Hi!
I want to gather some advise on a problem I'm facing right now. I want/have to index millions of rows from a postgres instance in elasticsearch.
Do give some scale, let's assume this data are products. A product can belong to exactly 1 collection and is created by a user.
- Products: 52.000.000
- Collections: 9.000.000
- Users: roughly 9.000.000 as well
To allow easier filtering, I also want the info how many products/collections a user has, and how many products are inside 1 collection.
For the implementation, I am using logstash with the jdbc plugin. I am running 1 logstash instance for each of the above described types for parallel importing.
The problem is, it's just very slow and I am not sure how to speed it up in the correct way. Disk / CPU on the ES instance seems fine, the postgres is scratching it's CPU limit with a lot of IO waits.
The problem is the sheer amount of data. This is the query I'm using for users:
SELECT
users.*,
(SELECT
count(*)
FROM
products product
WHERE
product.user_id = user.id
) AS product_count,
(SELECT
count(*)
FROM
collections collection
WHERE
collection.user_id = user.id
) AS collection_count
FROM
users user
all *_id fields are indexed with a btree. Using explain:
Limit (cost=0.00..1565.01 rows=1 width=41)

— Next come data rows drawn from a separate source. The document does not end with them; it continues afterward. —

First-principles data

## trigonal HfGeSi2O8 in P3, no. 143, (0001) biaxial strain, ε = +0.8%
DFT-r2SCAN results
unit-cell parameter a: 5.322 Å
unit-cell edge length c: 9.227 Å
density ρ: 3.194 g/cm3
average distance from each atom to its closest neighbor: 1.650 Å
shortest bond length from Hf to its first coordination sphere: 1.924 Å
distance from Hf to its farthest first-shell neighbor: 1.935 Å

## hexagonal YTa7O19 (yttrium heptatantalate) in P-6c2, no. 188, (0001) biaxial strain, ε = +1.5%
DFT-r2SCAN results
unit-cell parameter a: 6.304 Å
unit-cell edge length c: 19.74 Å
density ρ: 8.112 g/cm3
average distance from each atom to its closest neighbor: 1.988 Å
shortest bond length from Y to its first coordination sphere: 2.410 Å
distance from Y to its farthest first-shell neighbor: 2.609 Å

## tetragonal Au5Zn3 in P4/mmm, no. 123
DFT-r2SCAN results
unit-cell parameter a: 3.238 Å
unit-cell edge length c: 12.30 Å
density ρ: 15.21 g/cm3
average distance from each atom to its closest neighbor: 2.695 Å
shortest bond length from Au to its first coordination sphere: 2.676 Å
distance from Au to its farthest first-shell neighbor: 3.241 Å

## rhombohedral Y8Te3 in R-3m, no. 166, at p = 2 GPa
DFT-r2SCAN results
unit-cell parameter a: 3.908 Å
unit-cell edge length c: 77.70 Å
density ρ: 5.304 g/cm3
average distance from each atom to its closest neighbor: 3.215 Å
shortest bond length from Y to its first coordination sphere: 3.008 Å
distance from Y to its farthest first-shell neighbor: 3.908 Å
DFT results

Mo2SSe3 (P3m1) | r²SCANh | calculated widest gap near the Fermi level 1.362 eV | calculated gap between filled and empty levels 1.362 eV
orthorhombic Si2CGe (Pmm2), V_C^{0} (site 3 of 3), calculated in a cell of 32 atoms | DFT-PBEsol | mean outward shift of the defect site's first shell of neighbours -0.215 Å | largest shift of a host atom 0.330 Å
FeSi-type RuSi (P2_13), Fe_Ru, 1/16 substitution | DFT-PBE | lattice constant a 4.720 Å | mean distance from the doped site to its 13 nearest neighbours 2.667 Å | change in volume per atom -0.974 %
TiMoSi4 (P2/c), (001) surface, 11.8 Å film | PET-OMat-S (machine-learned potential) | surface energy 1.9 J/m²
trigonal In2NP(11-20) slab (P3m1), slab thickness = 9.7 Å | DFT (LDA) (remark: doubtful: it includes the strain energy of another functional's geometry) | surface energy 0.5 J/m²
tetragonal ordered Zr0.5Ti0.5O2 (I-4m2), V_Zr^{0}, biaxial ε∥ = -1% on (001), 30 atoms/cell | DFT-PBEsol | mean outward shift of the defect site's first shell of neighbours 0.162 Å | largest shift of a host atom 0.524 Å
rhombohedral MnMg4O5 (R-3m), V_O^{0} (site 3 of 3), supercell size: 40 atoms, reference: pure elements | DFT (LDA) (remark: doubtful: it includes the strain energy of another functional's geometry) | formation energy 7.4 eV
orthorhombic Al2GaP2As (Imm2), As_P^{0}, supercell size: 30 atoms, reference: pure elements | DFT-PBEsol | formation energy 0.3 eV
monoclinic Ta2ScLaO8 (Cm), V_O^{0} (site 4 of 8), supercell size: 24 atoms, reference: pure elements | vdW-DF (remark: doubtful: it includes the strain energy of another functional's geometry) | formation energy 6.5 eV
trigonal Zn5MgO6(10-10) slab (P31m), slab thickness = 4.9 Å | DFT-PBE | mean distance to the nearest neighbour 1.916 Å | distance between the film's outermost nuclei 3.300 Å | shortest distance between two atoms 1.880 Å
AgPdAl2 (Fm-3m), (110) surface, 8.9 Å film | DFT-PBE | surface energy 0.8 J/m²
trigonal Zn2MgO3(11-20) slab (P3m1), slab thickness = 6.5 Å | rigid-ion Morse (force field) | surface energy 1.3 J/m²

Cs(PF6)He2 (space group Fm-3m)
functional: r²SCAN0
atomic volume: 19.5 Å3/atom

Fe2 O7 P2 (space group C2/m)
functional: r²SCAN+U
atomic volume: 11.1 Å3/atom
observed: Fe2 O7 P2 (P21/c): volume = 11.11 Å³/atom (298 K, diffraction)

SrCa2TeO6 (space group P21)
functional: DFT (r2SCAN)
magnetization M: 0.00 μB/atom

Ni2GaOF5 (space group Pmn21)
functional: r²SCAN+U
magnetization M: 0.00 μB/atom

Cu2 O3 (space group R3̄c)
functional: r²SCAN+rVV10
magnetization M: 0.00 μB/atom

half-Heusler NaMgP (space group F-43m)
functional: r²SCANh
atomic volume: 21.0 Å3/atom

C2 V1 W1 (space group P6₃/mmc)
functional: DFT (r2SCAN)
atomic volume: 9.7 Å3/atom

Al1 Ge2 Y2 (space group Immm)
functional: DFT-PBE
magnetization M: 0.00 μB/atom

I5 La1 (space group I4₁22)
functional: DFT (r2SCAN)
magnetization M: 0.00 μB/atom

Be1 Ga1 Os2 V4 (space group Pm)
functional: DFT (r2SCAN)
ρ: 10.75 g/cc
E_compound − E_competing phases: 45 meV atom⁻¹
cohesive energy E_c: 5.53 eV atom⁻¹
DOS at E_F: 0.49 per eV per atom

Cs5 Gd1 Te4 (space group I4̄)
functional: DFT-PBE
atomic volume: 64.3 Å3/atom

RbLu2TaO6 (space group P21)
functional: hybrid DFT (HSE06)
theoretical bandgap energy: 5.70 eV

gray As
functional: DFT-PBE
magnetization M: 0.00 μB/atom

Co1 Fe2 Se4 (space group Pban)
functional: DFT (r2SCAN)
theoretical min. direct gap: 0.79 eV

beta-RbCrCl₃
functional: r²SCAN+U
atomic volume: 27.1 Å3/atom

Ag1 Na3 S2 (space group R3̄c)
functional: DFT (r2SCAN)
formation energy per atom: -0.99 eV atom⁻¹

Au2 Yb1 (space group I4/mmm)
functional: DFT (r2SCAN)
formation energy per atom: -0.82 eV atom⁻¹

ScSn2NbO6 (space group P-31c)
functional: r²SCAN+rVV10
atomic volume: 16.4 Å3/atom

O3 Te1 Zr2 (space group P4/nmm)
functional: r²SCAN+rVV10
magnetization M: 0.00 μB/atom

B3 Lu5 O12 (space group P6₃/m)
functional: PBE0
formation energy per atom: -3.22 eV atom⁻¹

Ac2 Cs1 Cu1 Se4 (space group Cmcm)
functional: r²SCAN+rVV10
magnetization M: 0.00 μB/atom

alpha-CoSO₄
functional: DFT (r2SCAN)
largest atomic magnetic moment: 2.57 μ_B
volume magnetization μ_0M: 0.00 T
magnetic energy difference ΔE = E_other − E_FM (lowest-energy other order): -12 meV per magnetic atom
observed: ordered moment = 3.3 μB (CrVO4 type, for Co)

F8 K3 Ni2 (space group Cmmm)
functional: r²SCAN+U
formation energy per atom: -2.59 eV atom⁻¹

Bi1 I1 (space group P2₁/m)
functional: mBJ
theoretical minimum direct gap minus fundamental gap with the modified Becke–Johnson potential: 0.00 eV

Ni1 Sn1 Te1 (space group Pmn2₁)
functional: DFT (r2SCAN)
ρ: 7.81 g/cc
E_compound − E_competing phases: 9 meV atom⁻¹
cohesive energy E_c: 3.64 eV atom⁻¹
DOS at E_F: 0.39 per eV per atom

SrSnN2 (space group R-3m)
functional: hybrid DFT (HSE06)
theoretical bandgap energy: 2.29 eV

Pb1 Rh1 Zr1 (space group F4̄3m)
functional: DFT (r2SCAN)
atomic volume: 22.0 Å3/atom

Ra2CoF6 (space group I4/mmm)
functional: r²SCAN linear response
magnon bandwidth from linear-response theory: 34 meV
θ_CW (linear response): -190 K
spin-wave speed c from linear-response exchange parameters: 15.2 km/s

Ca1 Ga4 Ti2 (space group I4/mmm)
functional: DFT (r2SCAN)
remark: the magnetic order is undecided
largest atomic magnetic moment: 0.90 μ_B
volume magnetization μ_0M: 0.23 T
Fermi-level spin polarization magnitude: 15 %
magnetic energy difference ΔE = E_other − E_FM (lowest-energy other order): 2 meV per magnetic atom

Mn1 O4 V2 (space group I4₁/amd)
functional: DFT (r2SCAN)
formation energy per atom: -2.48 eV atom⁻¹

MnPtBe (space group P63/mmc)
functional: DFT (r2SCAN)
formation energy per atom: -0.57 eV atom⁻¹

Ni3O4 (space group Cmmm)
functional: DFT (r2SCAN)
largest atomic magnetic moment: 1.58 μ_B
volume magnetization μ_0M: 0.00 T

-> Seq Scan on users user (cost=0.00..14549429167.11 rows=9296702 width=41)
SubPlan 1
-> Aggregate (cost=1415.84..1415.85 rows=1 width=0)
-> Bitmap Heap Scan on products product (cost=7.32..1414.95 rows=355 width=0)
Recheck Cond: (user_id = user.id)
-> Bitmap Index Scan on product_user_id_index (cost=0.00..7.23 rows=355 width=0)
Index Cond: (user_id = user.id)
SubPlan 2
-> Aggregate (cost=149.13..149.14 rows=1 width=0)
-> Index Only Scan using collections_user_id_index on collections collection (cost=0.43..149.02 rows=44 width=0)
Index Cond: (user_id = user.id)
When timing the read queries:
- LIMIT 1: 0.695ms
- LIMIT 10: 10434ms
- LIMIT 100: 150471ms
Based on this information I'm currently using a low page size (page_size: 10, fetch_size: 100) to now have very long running queries but these times make importing into ES a very slow and tiresome process. Any tips in how to get the data out faster?
If I were to beef up the DB machine, would adding more CPUs help? AFAIK postgres doesn't execute queries on multiple cores so I am not sure how much that would help.
(Also slightly related, but how come the count()
for collections uses a index only scan, while products uses a bitmap heap scan instead?)